Krawitz, who is the chazzan at Waverley Shul, has teamed up with renowned pianist Bryan Schimmel and the Waverley Choir under the baton of choirmaster Joel Sacher.

Krawitz’s repertoire will be a departure from his usual public singing and promises to be an exciting prospect “both for the audience and for me”, he says.

“The show will feature some of my favourite artists and composers, with five-part harmonies. This is not classical cantorial,’’ Krawitz told Jewish Report. “There will be music from Broadway, Les Miserables, Michael Buble, Elton John and my favourite – Andrea Bocelli.”

Schimmel, no stranger to the South African music scene, with a reputation as a brilliant showman, will accompany the singers.

Krawitz, who originally hails from the East Rand, attended the Hillel Jewish day school in Benoni till the end of grade 10 when the school closed down.

“I then went to King David High School Linksfield, commuting every day until my parents (Dr Walter and Natalie Krawitz) moved to Johannesburg.”

Krawitz has a BA LlB degree and practises as an in-house attorney for Discovery Health. His musical talent came to the fore in his youth when he studied piano (“I wrote all the exams”) and went on to have voice training with Eugene Chopin. “I was also helped a lot by Evelyn Green, accompanist for the Johannesburg Jewish Male Choir.”

He was a member of the JJMC, travelling with the choir on tours to the United States (twice) and Perth and Melbourne. He joined the Victory Park Synagogue as a cantor from 1997 for two years and was then chazzan at Chabad of Sandton from 1999 to 2004, when he was appointed by Waverley Shul and has been there ever since.

He does not find it particularly taxing to work all week and sing on Friday nights and Saturday mornings. “I don’t even find Yom Kippur a strain, but strangely feel Rosh Hashanah is the most taxing.”

In 2008, with Michael Hankinson, he recorded an album “Inflections”.

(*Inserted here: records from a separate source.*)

# Neural-network predictions

Within ML-r2SCAN+rVV10 with HSE06 band edges, HfGeO4(112) (scheelite type) with a RuAl(110) overlayer is found to have an n-type Schottky barrier of 2.6 eV. NiAl(110) on KTaO3(110) (cubic perovskite structure) was studied in ML-r2SCAN+rVV10 with HSE06 band edges, where its n-type Schottky barrier equals -0.4 eV. MgTiO3(0001) (ilmenite type) with a Ga(010) overlayer was studied in ML-r2SCAN+rVV10 with HSE06 band edges, where its n-type Schottky barrier equals 2.2 eV. SiC(10−10) (4H structure) with a Ni(001) overlayer was studied in ML-r2SCAN+rVV10 with HSE06 band edges, where its n-type Schottky barrier equals 1.8 eV. Within ML-r2SCAN+rVV10 with HSE06 band edges, PbO(001) (litharge type) with a Ta(110) overlayer is found to have an n-type Schottky barrier of 0.5 eV. SnO2(100) (rutile type) with a Rh(111) overlayer was studied in ML-r2SCAN+rVV10 with HSE06 band edges, where its n-type Schottky barrier equals 0.2 eV. YOF(0001) (rhombohedral oxyfluoride type) with a Pt(001) overlayer was studied in ML-r2SCAN+rVV10 with HSE06 band edges, where its n-type Schottky barrier equals 4.3 eV. Within ML-r2SCAN+rVV10 with HSE06 band edges, Sb(0001) on MgGa2O4(001) (spinel structure) is found to have an n-type Schottky barrier of 1.9 eV. Within ML-r2SCAN+rVV10 with HSE06 band edges, V(110) on KTaO3(110) (cubic perovskite structure) is found to have an n-type Schottky barrier of -0.3 eV. Within ML-r2SCAN+rVV10 with HSE06 band edges, PbWO4(101) (scheelite type) with a Mo(110) overlayer is found to have an n-type Schottky barrier of 1.4 eV. Within ML-r2SCAN+rVV10 with HSE06 band edges, Sr-terminated SrSnO3(010) (orthorhombic perovskite type) with a CuPd(110) overlayer is found to have an n-type Schottky barrier of 0.9 eV. Within ML-r2SCAN+rVV10 with HSE06 band edges, HfGeO4(112) (scheelite type) with a Bi(0001) overlayer is found to have an n-type Schottky barrier of 2.9 eV. Ca-terminated CaSnO3(010) (orthorhombic perovskite type) with a TiN(001) overlayer was studied in ML-r2SCAN+rVV10 with HSE06 band edges, where its n-type Schottky barrier equals -0.2 eV. Mg-terminated KMgF3(001) (cubic perovskite type) with a Co(0001) overlayer was studied in ML-r2SCAN+rVV10 with HSE06 band edges, where its n-type Schottky barrier equals 4.8 eV. TiO2(101) (rutile structure) with a Pd(001) overlayer was studied in ML-r2SCAN+rVV10 with HSE06 band edges, where its n-type Schottky barrier equals 0.8 eV. Within ML-r2SCAN+rVV10 with HSE06 band edges, KCl(001) (rock salt type) with an Au(111) overlayer is found to have an n-type Schottky barrier of 3.8 eV.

A fitted model's guesses for possibly hypothetical materials

Task: estimate the ML-DFT-HSE06 result for ErBiMo$_2$O$_9$ [Pnma] (remark: 4f levels left out).
Answer: predicted energy band gap 4.40 eV

Q: What does ML-DFT-HSE06 give for MgNi$_4$As$_2$ [P4$_2$/mnm]?
A: The predicted energy band gap is 0.00 eV.

Task: estimate the ML-DFT-HSE06 result for CuZnSc2GaO6 [P2/m].
Answer: predicted energy band gap 3.08 eV

Task: estimate the ML-G0W0 with spin-orbit coupling result for Tl$_4$Ce$_3$NpS$_8$ [R-3m].
Answer: predicted energy band gap 1.94 eV

Task: estimate the ML-DFT-HSE06 result for V$_2$Cd$_3$P [Fd-3m].
Answer: predicted energy band gap 0.00 eV

Task: estimate the ML-DFT-HSE06 result for CaMnSn$_4$I$_{12}$ [Pmma].
Answer: predicted energy band gap 2.53 eV

Task: estimate the ML-DFT-HSE06 result for NaGaF$_4$ [P1].
Answer: predicted energy band gap 7.73 eV

Q: What does ML-DFT-HSE06 give for Mg$_3$MnZnO$_5$ [P2$_1$/m]?
A: The predicted energy band gap is 3.36 eV.

Q: What does ML-DFT-HSE06 give for Tl2Ga2Zr3O10 [I4/mmm]?
A: The predicted energy band gap is 3.71 eV.

Task: estimate the ML-DFT-HSE06 result for Li$_3$Hg$_3$AsP$_2$Cl$_{18}$ [R3m].
Answer: predicted energy band gap 3.25 eV

Q: What does ML-DFT-HSE06 give for In$_3$SbSe$_3$ [I4$_1$32]?
A: The predicted energy band gap is 0.63 eV.

Q: What does ML-DFT-HSE06 give for In$_2$WO$_6$ [P2/c]?
A: The predicted energy band gap is 4.15 eV.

# Output of a DFT surrogate for materials that may not exist

Compound & Space group & Functional & Predicted band gap E$_{g}$ [eV] \\
\hline
Lu2YC & Immm & ML-r2SCAN+D4 & 0.00 \\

ML-r2SCAN+rVV10 gives Te$_{0.83}$Si$_{0.17}$O$_2$ glass (remark: a learned potential made the glass) a material density of 5.2 g/cc.
ML-DFT (r2SCAN) predicts that a neutral vacant C site in Mo$_{36}$C$_{19}$ (space group Cm) (C-rich regime) has a formation energy of 0.3 eV.
ML-DFT (r2SCAN) predicts that amorphous Si41Ta40Al15Y4 oxynitride with 17% N (remark: a learned potential made the glass) has an energy of formation per atom of -2.6 eV per atom.
ML-r2SCAN+rVV10 predicts that the (Ag_Ga + Ga_Ag) defect complex in AGS (AgGaS$_2$) (space group I$\bar{4}$2d) (charge: 0) has a formation energy of a close antisite pair of 1.8 eV.
ML-DFT (r2SCAN) gives Si$_{0.83}$Y$_{0.17}$O$_x$N$_y$ glass (N/(N+O) = 0.39) (remark: a learned potential made the glass) an energy of formation per atom of -2.2 eV per atom.
ML-r2SCAN with HSE06's shift predicts that amorphous As38Se43Te19 (remark: a learned potential made the glass; this method failed a lab check) has a predicted optical gap E$_{opt}$ from Tauc extrapolation of 1.2 eV.
ML-hybrid DFT (HSE06) predicts that Se incorporated on the As sublattice in K$_3$Ag$_3$As$_2$ (space group R$\bar{3}$m) (remark: further charges may be stable) has a trap level E$_t$ − E$_v$ (+1/0) of 1.6 eV.
ML-r2SCAN+rVV10 gives the CaO(001)–Bi(0001) interface (remark: this method failed a lab check) an ideal work of separation of 0.3 J/m^2.
ML-hybrid DFT (HSE06) gives Ca$_2$AuPt$_4$Si$_3$ (space group P6$_3$mc) a predicted electronic band gap of 0.0 eV.
ML-DFT (r2SCAN) predicts that ZrZn on CdSe(0001) has an interface energy of -0.4 J/m^2.
ML-DFT (r2SCAN) predicts that Sr10Ba5W2Mo3O30 (space group C2/m) has an effective mass (holes) of 5 m₀.
an ML model of an optimally tuned hybrid with spin-orbit coupling predicts that KSbTe$_2$ (space group R$\bar{3}$m) has a predicted electronic band gap of 1.1 eV.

compound, functional, remark, barrier height Φ_Bn [eV]
face-centered cubic platinum(100) on trigonal praseodymium oxyselenide (0001), ML-r2SCAN+rVV10 with HSE06 band edges, this method failed a lab check; 4f levels left out, 2.0
Pm-3m ScRh3(111) on Fm-3m KF(100), ML-r2SCAN+rVV10 with HSE06 band edges, this method failed a lab check, 1.8
orthorhombic dimolybdenum carbide (101) on orthorhombic indium monosulfide (100), ML-r2SCAN+rVV10 with HSE06 band edges, this method failed a lab check, 0.2
Pm-3m BaNbO3(100) on Cm B4C(010), ML-r2SCAN+rVV10 with HSE06 band edges, this method failed a lab check, 2.2
hexagonal molybdenum phosphide (10-10) on tetragonal iron(II) fluoride (001), ML-r2SCAN+rVV10 with HSE06 band edges, this method failed a lab check, 2.1
rutile-type iridium oxide (100) on orthorhombic silver(III) oxide (010), ML-r2SCAN+rVV10 with HSE06 band edges, this method failed a lab check, 0.3
cubic Ir3Ge7(110) on tetragonal digallium pentatelluride (101), ML-r2SCAN+rVV10 with HSE06 band edges, this method failed a lab check, 0.7
face-centered cubic aluminum(111) on tetragonal boron arsenate (100), ML-r2SCAN+rVV10 with HSE06 band edges, this method failed a lab check, 1.0
cubic trimolybdenum silicide (100) on hexagonal indium nitride (10-10), ML-r2SCAN+rVV10 with HSE06 band edges, this method failed a lab check, -0.8
α-Co2Si(101) on monoclinic HZO(102) [ferroelectric hafnia (210)], ML-r2SCAN+rVV10 with HSE06 band edges, this method failed a lab check, 2.0
tetragonal dititanium nitride (110) on orthorhombic Ba2PdF6(100), ML-r2SCAN+rVV10 with HSE06 band edges, this method failed a lab check, 1.0
P63/mmc Cr2AlC(0001) on I-43d Bi4Ge3O12(100), ML-r2SCAN+rVV10 with HSE06 band edges, this method failed a lab check, 2.0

Learned estimates of DFT results for known or invented materials.

With ML-r2SCAN+U, we obtain for the (01-12) face of CeV3B4O12 [R32, #155] a predicted energy gap at the surface of 0.90 eV.
Calculations on the (121) surface of Ba3Ti2B6O16 [P-1] with ML-r²SCAN yield a predicted energy gap at the surface of 2.64 eV.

A fitted model's guesses for possibly hypothetical materials (not calculations).

According to ML-r2SCAN+rVV10, Fm3̄m Ac(111) grown on F4̄3m ScPtSb(110) (remark: this method failed a lab check) has a work of separation per unit area of 2.00 J m⁻².
At the ML-r2SCAN+rVV10 level, P212121 As2O5(100) on Fm-3m NaCl(100) (remark: this method failed a lab check) shows a work of separation per unit area of 0.40 J m⁻².
According to ML-r2SCAN+rVV10, Fm3̄m Pt(111) grown on Fm3̄m MgO(100) (remark: this method failed a lab check) has a work of separation per unit area of 1.01 J m⁻².
According to ML-r2SCAN+rVV10, Fm3̄m ZrC(100) grown on Fm3̄m Al(100) (remark: this method failed a lab check) has a work of separation per unit area of 2.08 J m⁻².
At the ML-r2SCAN+rVV10 level, Pm3̄m ScAl₃(110) grown on Fm3̄m BaO(100), fit 2 (remark: this method failed a lab check) shows a work of separation per unit area of 1.31 J m⁻².
According to ML-r2SCAN+rVV10, P2₁/c Sr₂B₂O₅(001) grown on P3₂21 SiO₂(011̄1) (remark: this method failed a lab check) has a work of separation per unit area of 1.81 J m⁻².
At the ML-r2SCAN+rVV10 level, C2/m CuAl(001) on Fm-3m BaSe(100), fit 2 (remark: this method failed a lab check) shows a work of separation per unit area of 0.95 J m⁻².
At the ML-r2SCAN+rVV10 level, Pbcn Mo₂C(101) grown on Fm3̄m HfO₂(110) (remark: this method failed a lab check) shows a work of separation per unit area of 2.40 J m⁻².
At the ML-r2SCAN+rVV10 level, P6₃/mmc MoS₂(0001) grown on Pnma PdSi(011) (remark: this method failed a lab check) shows a work of separation per unit area of 0.60 J m⁻².
At the ML-r2SCAN+rVV10 level, I4₁/amd Sn(110) grown on Pm3̄m MgAg(110) (remark: this method failed a lab check) shows a work of separation per unit area of 1.50 J m⁻².
According to ML-r2SCAN+rVV10, Pm3̄m TaIr₃(100) grown on Ia3̄d Y₃Al₅O₁₂(100) (remark: this method failed a lab check) has a work of separation per unit area of 1.98 J m⁻².
At the ML-r2SCAN+rVV10 level, Fm3̄m NaI(100) grown on Pna2₁ MgGeN₂(010) (remark: this method failed a lab check) shows a work of separation per unit area of 0.52 J m⁻².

Zr solute in Au at 600 K
functional: ML-r2SCAN
Gibbs free energy of grain boundary segregation: -0.20 eV

Hf5Mg2TiBeO15 (P1), (1-21) surface
functional: ML-r2SCAN
E_vac − E_VBM: 6.73 eV

CaFeIn3Mn8Pd3 (No. 107)
functional: ML-r2SCAN
predicted band gap: 0.00 eV

Rb2Ba6Re2I2N3Cl9 (P21/m)
functional: ML-r²SCAN+rVV10
remark: without LO-TO splitting
highest Γ-point phonon frequency: 906 cm⁻¹

a-GeSiTeS (atomic ratio Ge:Si:Te:S = 13:14:41:32)
functional: ML-r²SCAN+rVV10
remark: a learned potential made the glass
mass density (ρ): 3.93 g/cm³

LiMoRh4Sb4V2 (No. 111)
functional: ML-r2SCAN
G: 52 GPa

(10-10)-oriented AlCu3Mo2 surface (No. 153)
functional: ML-r2SCAN
surface formation energy: 2.30 J/m2

Ni3Ge on 6H-SiC(000-1)
functional: ML-r2SCAN
interfacial energy: 1.25 J/m2

Li2S4SbY (No. 74)
functional: ML-r²SCAN+rVV10
hole effective mass: 0.52 m0

(02-21)-oriented Pd4Th3 surface (No. 148)
functional: ML-r²SCAN+rVV10
vacuum work function: 3.40 eV

Cr3Li2Na6S16Sn9 (No. 2)
functional: ML-r2SCAN
predicted band gap: 0.71 eV

CuGaO2 (01-12) on top of BeS (110)
functional: ML-r²SCAN+rVV10 with HSE06 band edges
valence band lineup (CuGaO2 measured from BeS): 0.58 eV

S7TiV2 (No. 148)
functional: ML-r²SCAN+U+rVV10
bulk elastic modulus: 38.6 GPa

AsAuHf4S2 (No. 10)
functional: ML-r²SCAN+rVV10
Drude plasma frequency: 3.34 eV

CdZnTe2 (100) [zincblende (110)] on top of cubic CdS (110), lattice match 2
functional: ML-r²SCAN+rVV10 with HSE06 band edges
valence band lineup (CdZnTe2 measured from CdS): 1.21 eV

(10-14)-oriented CFNp2 surface (No. 166)
functional: ML-r²SCAN+rVV10
surface formation energy: 1.26 J/m2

Surrogate-model predictions for real and hypothetical materials.

| formula | space group | system | method | remark | result |
|---|---|---|---|---|---|
| In5Sb3SnTe | P1 | point defect Cd_i | an ML model of the study of a defect (r²SCAN+rVV10, against HSE06's band edges) | further charges may be stable | ΔH_f of the defect at E_F = E_VBM + E_g/2 in its most favorable growth limit 1.2 eV |
| AlAs0.875Sb0.125/InAs0.6875P0.3125 on In0.375Ga0.625As(001) | - | - | ML-HSE06+SOC | this method failed a lab check | conduction band offset (InAs0.6875P0.3125 relative to AlAs0.875Sb0.125) -0.7 eV |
1. Fe2Co2Ga (R-3m): ML-r²SCAN ρλ 9 ×10⁻¹⁶ Ω m²
2. Heusler Au2MnAl: ML-r²SCAN ρλ 10 ×10⁻¹⁶ Ω m²
3. V4GeTe8 (F-43m, #216): ML-r2SCAN+rVV10 ρλ 57 ×10⁻¹⁶ Ω m²
4. La7Tl6Ge2Ir (I4/m, #87): ML-r²SCAN ρλ 37 ×10⁻¹⁶ Ω m²
5. Ni2Pd3Al (Cmmm, #65): ML-r²SCAN ρλ 12 ×10⁻¹⁶ Ω m²
6. Hf4Ge3Se (Cmmm, #65): ML-r2SCAN+rVV10 ρλ 21 ×10⁻¹⁶ Ω m²
7. LiMg2In3 (P4/mmm, #123): ML-r²SCAN ρλ 10 ×10⁻¹⁶ Ω m²
8. Y4Ti6Ru3N9 (C2/m): ML-r2SCAN+rVV10 ρλ 27 ×10⁻¹⁶ Ω m²
9. ZrPtC (P-62m, #189): ML-r²SCAN ρλ 33 ×10⁻¹⁶ Ω m²
10. Sm5PtIn2 (Pbam, #55): ML-r²SCAN ρλ 32 ×10⁻¹⁶ Ω m²
11. Hf4NiAg (I422, #97): ML-r²SCAN ρλ 18 ×10⁻¹⁶ Ω m²
12. ScZr3Sb2 (I4mm): ML-r²SCAN ρλ 16 ×10⁻¹⁶ Ω m²
13. NiTl7 (Fm-3m, #225): ML-r²SCAN ρλ 14 ×10⁻¹⁶ Ω m²
14. Hf4ZnSnC2 (P-6m2, #187): ML-r²SCAN ρλ 19 ×10⁻¹⁶ Ω m²
15. Ta2OsPt6 (C2/m): ML-r²SCAN ρλ 15 ×10⁻¹⁶ Ω m²
16. Ca2ScRh7P3 (I-4m2, #119): ML-r²SCAN ρλ 17 ×10⁻¹⁶ Ω m²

# Surrogate-model predictions for real and hypothetical materials

With ML-r2SCAN+rVV10 with HSE06 band edges, we obtain for quartz-structured GeO2 (0001) with a W (110) overlayer an n-SBH of 0.83 eV.
Calculations on corundum-structured Al2O3 (0001) with a Tl (0001) overlayer with ML-r2SCAN+rVV10 with HSE06 band edges yield an n-SBH of 4.79 eV.
Calculations on B2O3 (01−11) with a Pt3Sn (111) overlayer with ML-r2SCAN+rVV10 with HSE06 band edges yield an n-SBH of 3.78 eV.
With ML-r2SCAN+rVV10 with HSE06 band edges, we obtain for LaScO3 (001) with a Fe (110) overlayer an n-SBH of 1.89 eV.
Calculations on La2SiO5 (100) with a Cd (0001) overlayer with ML-r2SCAN+rVV10 with HSE06 band edges yield an n-SBH of 2.55 eV.
Calculations on LiTaO3 (11−20) with a Pt3Sn (111) overlayer with ML-r2SCAN+rVV10 with HSE06 band edges yield an n-SBH of 1.82 eV.
With ML-r2SCAN+rVV10 with HSE06 band edges, we obtain for InTaO4 (010) with an Ir (111) overlayer an n-SBH of 2.03 eV.
Calculations on Mo(110) on BaO(001) (rock salt structure) with ML-r2SCAN+rVV10 with HSE06 band edges yield an n-SBH of 0.49 eV.
With ML-r2SCAN+rVV10 with HSE06 band edges, we obtain for CaTiO3 (100) with a Tl (0001) overlayer an n-SBH of 0.19 eV.
Calculations on diamond-structured C (001) with a Ni (001) overlayer with ML-r2SCAN+rVV10 with HSE06 band edges yield an n-SBH of 4.38 eV.
With ML-r2SCAN+rVV10 with HSE06 band edges, we obtain for Al2SiO5 (001) with a Cu (111) overlayer an n-SBH of 3.66 eV.
With ML-r2SCAN+rVV10 with HSE06 band edges, we obtain for Zr(0001) on LaScO3(010) (orthorhombic perovskite structure) an n-SBH of 1.85 eV.
With ML-r2SCAN+rVV10 with HSE06 band edges, we obtain for Y2SiO5 (−111) with a Ca (001) overlayer an n-SBH of 1.52 eV.
Calculations on ZnO (11−20) with a Sb (0001) overlayer with ML-r2SCAN+rVV10 with HSE06 band edges yield an n-SBH of 0.47 eV.
Calculations on ZnWO4 (010) with a Pt (001) overlayer with ML-r2SCAN+rVV10 with HSE06 band edges yield an n-SBH of 1.19 eV.
Calculations on RuAl(110) on Na2O(111) (antifluorite structure) with ML-r2SCAN+rVV10 with HSE06 band edges yield an n-SBH of 2.46 eV.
Task: estimate the ML-DFT-r2SCAN result for Zn₇Pd₈ (#71).
Answer: highest plasma frequency 6.58 eV

Task: estimate the ML-DFT-r2SCAN result for Cu6Ni6Sn3Ge3Sb2 (P31m).
Answer: highest plasma frequency 6.00 eV

Q: What does ML-DFT-r2SCAN give for La2HfAl5Pd8Rh (P4/n)?
A: The highest plasma frequency is 4.13 eV.

Task: estimate the ML-DFT-r2SCAN result for Sc₆PtO₁₂ (#148).
Answer: highest plasma frequency 0.58 eV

“We took classical cantorial music and recorded with an 11-piece chamber orchestra.” After adapting their style of music for weddings, Krawitz recorded another album, “Wedding Inflections”, with an eight-piece chamber orchestra.

He is one of the regular performers for the Chazzonus Club and sings at West Park Cemetery for Yom Hashoah.

His wife, Carmel, is a remedial teacher. They have four children aged between seven and 14.

“We are changing the sound of shul music. We work in five-part harmonies. It is not the stuff you usually hear, not classical cantorial,” Krawitz remarked.